Video Game Review: Babel Rising
Go Biblical on those pesky humans… if you can actually see them.
Religion and tower defense — it’s a combination that’s not quite as enticing as peanut butter and chocolate, but Babel Rising was popular enough in the mobile market to make it over to consoles. If you’ve ever wondered what God (the vengeful one of the Old Testament, not the kinder, gentler one of the New Testament) would do if he ruled his kingdom like a tower defense game, Babel Rising has got you covered. Once you strip away the goofy premise, though, Babel Rising suffers from a repetitive mechanic that bogs down the game’s overall potential.
Note that the Xbox 360 version supports Kinect. This review focuses on the PS3 version with Move support.
There’s nothing inherently wrong with Babel Rising’s controls, but they wind up feeling a little loose after a few rounds. Tower defense generally doesn’t need the tightest controls, but depending on your current camera view, your opponents can be pretty small on the screen — and that means smoting them with rocks or fire winds up being a bit difficult.
The basic controls are the same across controller options and systems — one button is a primary attack, one button is a secondary attack (held down), and a super attack is available. Babel Rising’s attacks are based on the elements (you are God, after all), and a button switches between the elements in your arsenal.
For the Playstation Move, the problem really comes with the camera control. Holding the trigger button allows for camera movement — left/right to rotate and up/down to zoom in. However, this clunky scheme winds up being floaty at best, making it difficult to just focus on where you want to go. It would have made more sense to integrate the Move’s Navigation controller for camera work.
If you use the Move, your targeting reticle is Move based. That means you’ll need a steady arm for accurate attacks. For some people, that might make it more fun; others might find it irritating — pick your poison.
Originally developed for iOS and Android devices, Babel Rising took the step forward to HDTVs with its PS3/Xbox 360 release. However, Mando Productions didn’t do much to make the graphics any more robust despite going from a 2D plane to a 3D perspective. The work-in-progress Tower looks like, well, a wood-and-rock construction site. It’s appropriate but not notable in any way.

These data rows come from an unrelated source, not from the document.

Si -5.979 -12.613 21.441
Si -3.992 -9.164 21.439
Si -1.995 -5.719 21.447
Si -7.969 -16.062 21.46
Si -1.992 -12.609 21.462
Si -7.973 -9.161 21.461
Si -5.96 -17.209 22.167
Si -7.954 -13.765 22.164
Si -3.975 -13.764 22.156
Si -5.969 -10.319 22.157
Si -1.993 -10.311 22.162
Si -3.977 -6.87 22.154
Si -1.985 -3.428 22.168

Ga in place of one Te atom (Ga29Si28Te27, charge +1), relaxed in r2SCAN+rVV10:
84
Lattice="-7.9644 -6.8974 0 1.9911 -10.346 0 -1.9911 -3.4487 23.2886" pbc="T T T"
Si -5.976 -17.236 1.191
Si -3.985 -13.791 1.19
Si -5.975 -10.339 1.199
Si -1.996 -10.342 1.197
Si -3.984 -6.891 1.195
Si -0.003 -6.893 1.194
Si -1.993 -3.443 1.204
Si -5.963 -14.943 1.914
Si -3.976 -11.5 1.922
Si 0.01 -11.49 1.919
Si -5.965 -8.041 1.92
Si -1.981 -8.048 1.921
Si -3.976 -4.598 1.923
Si 0.013 -4.6 1.921
Ga -5.967 -14.932 4.304
Ga -3.98 -11.496 4.313
Ga 0.009 -11.472 4.309
Ga -5.975 -8.022 4.31
Ga -1.985 -8.036 4.311
Ga -3.987 -4.575 4.315
Ga 0.007 -4.587 4.311
Te -5.962 -12.653 5.625
Te -1.966 -12.623 5.614
Te -7.952 -9.185 5.602
Te -3.977 -9.193 5.594
Te 0.027 -9.176 5.624
Te -5.97 -5.727 5.635
Te -1.984 -5.738 5.597
Te -7.979 -11.449 9.019
Te -2.11 -8.118 8.997
Te -3.873 -4.555 9.038
Te -4.027 -11.7 9.111
Te 0.124 -11.297 9.118
Te -5.928 -8.056 9.08
Ga -6.097 -14.876 9.544
Ga -0.145 -6.912 10.249
Ga -3.875 -14.042 10.432
Ga -5.965 -10.431 10.38
Ga -2.023 -10.385 10.374
Ga -3.953 -6.874 10.388
Ga -1.91 -3.346 10.391
Ga -5.75 -17.26 10.509
Ga -8.051 -13.777 12.7
Ga -5.974 -10.336 12.792
Ga -2.02 -10.347 12.786
Ga -3.993 -6.869 12.82
Ga -2.001 -3.421 12.81
Ga -5.935 -17.17 12.939
Ga -4.005 -13.866 12.864
Te -6.042 -12.669 14.023
Te -2.028 -12.626 14.089
Te -7.973 -9.185 14.106
Te -4.003 -9.188 14.095
Te -0.048 -9.153 14.073
Te -2.013 -5.715 14.115
Te -3.947 -16.096 14.251
Te -5.983 -14.954 17.7
Te -2.004 -14.95 17.717
Te -7.974 -11.507 17.7
Te -3.996 -11.507 17.698
Te -0.014 -11.503 17.695
Te -5.986 -8.061 17.707
Te -2.004 -8.058 17.7
Ga -7.966 -16.107 19
Ga -3.987 -16.112 19.007
Ga -5.972 -12.661 19.003
Ga -1.995 -12.65 19.007
Ga -7.971 -9.211 19.001
Ga -3.982 -9.212 19.004
Ga -1.99 -5.764 19.005
Si -7.974 -16.093 21.394
Si -3.99 -16.094 21.398
Si -5.982 -12.644 21.396
Si -2.001 -12.644 21.398
Si -7.974 -9.197 21.393
Si -3.991 -9.195 21.397
Si -1.999 -5.749 21.397
Si -5.971 -17.248 22.118
Si -7.96 -13.799 22.125
Si -3.98 -13.8 22.124
Si -5.97 -10.349 22.122
Si -1.988 -10.349 22.122
Si -3.979 -6.901 22.129
Si -1.988 -3.454 22.119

One of the issues is that your God perspective is from pretty high up in the heavens. That means that those pesky humans look tiny. They could have been sheep or humans or lemmings for all I could tell. This also makes it a little difficult to aim, as the enemies are so small that sometimes you’re not quite sure if you get them (fortunately, fire attacks cover a wide range — burning people is fun).
The humans have squeaky voices; if you’ve ever played the Worms series, it’s kind of like that. This adds to the cartoony feel of the title but that’s about it. As for the music, I actually turned it off after a few rounds — a good chunk of it is literally nothing more than a drum chant. In a God vs. Man battle, you think there’d be something a little more appropriately epic, even in cartoony form.
There’s not a lot of depth to Babel Rising. It’s an inverted tower defense game — rather than defending your tower from being destroyed, you’re trying to stop the humans from building it. You’ve got the elements at your disposal, and your primary and secondary attacks have a regenerating meter. Most of the frantic pace comes when you’ve used up one element and you need to switch to another to take out the hoard.
The more you kill with a specific element, the more your super weapon gets charged. This kill-’em-all attack comes in the form of angry diety vengeance and buys you some time for your other attacks to regenerate.
Part of the problem with Babel Rising is that it’s focused around the Tower of Babel. It’s not like you’re working with an ever expanding fortress with turrets and walls and specialized defenses. The fun is in using lightning and fire to kill the humans before time runs out, but despite different level variations, it gets old fairly quickly. I could see why this was a successful time waster for mobile devices, but as a sit-down game, there’s really not too much beneath the surface.
Babel Rising supports multiplayer, but all of the modes are essentially survival/time challenges against opponents. There are no unique twists given with multiplayer.
What works on mobile devices doesn’t necessarily work on consoles. Babel Rising is a cute idea with a fun core mechanic, but its lack of variety won’t keep you captivated for long. Unless you have some pent-up rage around the Old Testament, you’re better off looking for other tower defense options (Dungeon Defenders is still awesome).